Industry Supply Network Implications
Beyond this week’s event, there are many supply chain network challenges that the industry will have to continue to come to grips with over the coming months and years. Keep in mind, that this is an industry that plans from assumptions of 10 to 20 year product demand forecasts.
Normally when manufacturer’s encounter a crisis related to a prior fast-selling product, efforts are made to make-up for the disruption to revenue and cash flow along with the needs for offsetting the added unplanned expenses. In the case of broad product offerings, organization’s would look to negotiating with customers in either ramping-up or accelerating other higher-margin product deliveries.
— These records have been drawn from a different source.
Task: estimate the LDA result for cubic diamond (C).
Answer: Voigt–Reuss–Hill shear modulus 547.1 GPa, Hill-averaged Young's modulus 1184 GPa, energy per atom referenced to form 1 in space group R-3m -13.20 meV atom⁻¹, Poisson's ratio (Hill) 0.082 and theoretical Vickers hardness (H<sub>v</sub>, empirical model) 82.61 GPa
Experiment gives it a shear modulus of 535 GPa (diamond), a Young's modulus of 1200 GPa (diamond, 298 K), a Poisson's ratio of 0.07 (diamond, CVD) and a Knoop hardness of 8820 kgf/mm² (diamond, 110 g load).

Task: estimate the AM05 result for WCoIr (space group Imma).
Answer: magnetization M 0.33 Bohr magnetons per atom

Q: What does PET-OMat-S (machine-learned potential) give for Co10NiPd (space group P3m1)?
A: The Voigt–Reuss–Hill shear modulus is 89.63 GPa, the Hill-averaged Young's modulus is 226.7 GPa, the elastic stiffness coefficient c<sub>11</sub> is 297.4 GPa, the elastic stiffness coefficient c<sub>12</sub> is 113.4 GPa, the elastic stiffness coefficient c<sub>13</sub> is 77.18 GPa and the elastic stiffness coefficient c<sub>33</sub> is 316.9 GPa.

Task: estimate the LDA result for BiKO<sub>6</sub>Zr<sub>2</sub> (space group C2/m).
Answer: electron band mass 1.23 m_0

This year’s Dubai event reinforces that the option of accelerating deliveries for wide-body aircraft is increasingly off-the-table, namely because global airline strategies are being adjusted to declining global air travel demand. Boeing had already come to the grips with that reality by announcing a 2020 reduction in the 787 Dreamliner monthly production schedule.
That places the industry’s supply network priorities on the need to scale-up the monthly delivery rate of the more than 10,000 cumulative backlogged Airbus and Boeing orders for single-aisle aircraft. The other crisis is one of more timely and responsive aircraft design. Currently, both industry OEM’s have their set of unique challenges in managing scale-up and more timely aircraft design.
Airbus remains challenged in scaling up the combined five global production facilities dedicated to the A320 family. The Dubai event confirms that the first available delivery slot for a new A320 family order is the year 2024. The introduction of the A321 XR extended range model was extremely timely in filling airline needs for fuel efficient global point-to-point air travel.
Boeing has to somehow move on from the MAX crisis, which may well take another one of two years, just to execute the customer delivery logistics for the in excess of 300 produced aircraft sitting on storage runways, let alone trying to ramp-up the 737 monthly production rate. Compounding Boeing’s challenges are increasing reports of pre-mature pickle-fork component cracks appearing among the operating fleet of the 737NG model. That adds to Boeing’s ongoing product-design and branding crisis among loyal U.S. and global-based airlines. The manufacturer once gain needs a market alternative to the now announced Airbus A321XR, and it cannot be just a remake of the 737.
Therefore, our prediction is that the industry faces some critical decisions relative to business, supply network, political and stockholder priorities.
As we and others have continually noted, an industry that has amassed multiple-year, multi-billion-dollar order backlogs attracts investors seeking lucrative cash returns in the form or earnings, stock dividends and share buybacks. Boeing’s business model fits that mold.
Political priorities are reflected in the notions of protecting a very strategic industry for both direct and indirect jobs, domestic supplier networks and tax revenues. Both OEM’s continue to demonstrate fierce head-to-head competition over which has a fostered a level playing field in terms of direct government subsidies or political influence. Both have been cited in terms of recent WTO rulings.
From our lens, the default final priority is that of suppliers who have been continually tapped to contribute added cost savings. To little surprise, the current wave of M&A activity involving Tier One commercial aircraft suppliers reflects maintaining leverage in long-term supplier agreements and cost savings negotiations. Once more, the global economy is wavering, signaling a whole lot of uncertainty related to economic growth or pending regional or global-wide recession.
In the coming months and years, it will take strong leadership to balance all of these priorities and industry forces, not to mention the political dimensions. Some speculate that Airbus and Boeing might default to just regional suppliers. That would be tragic.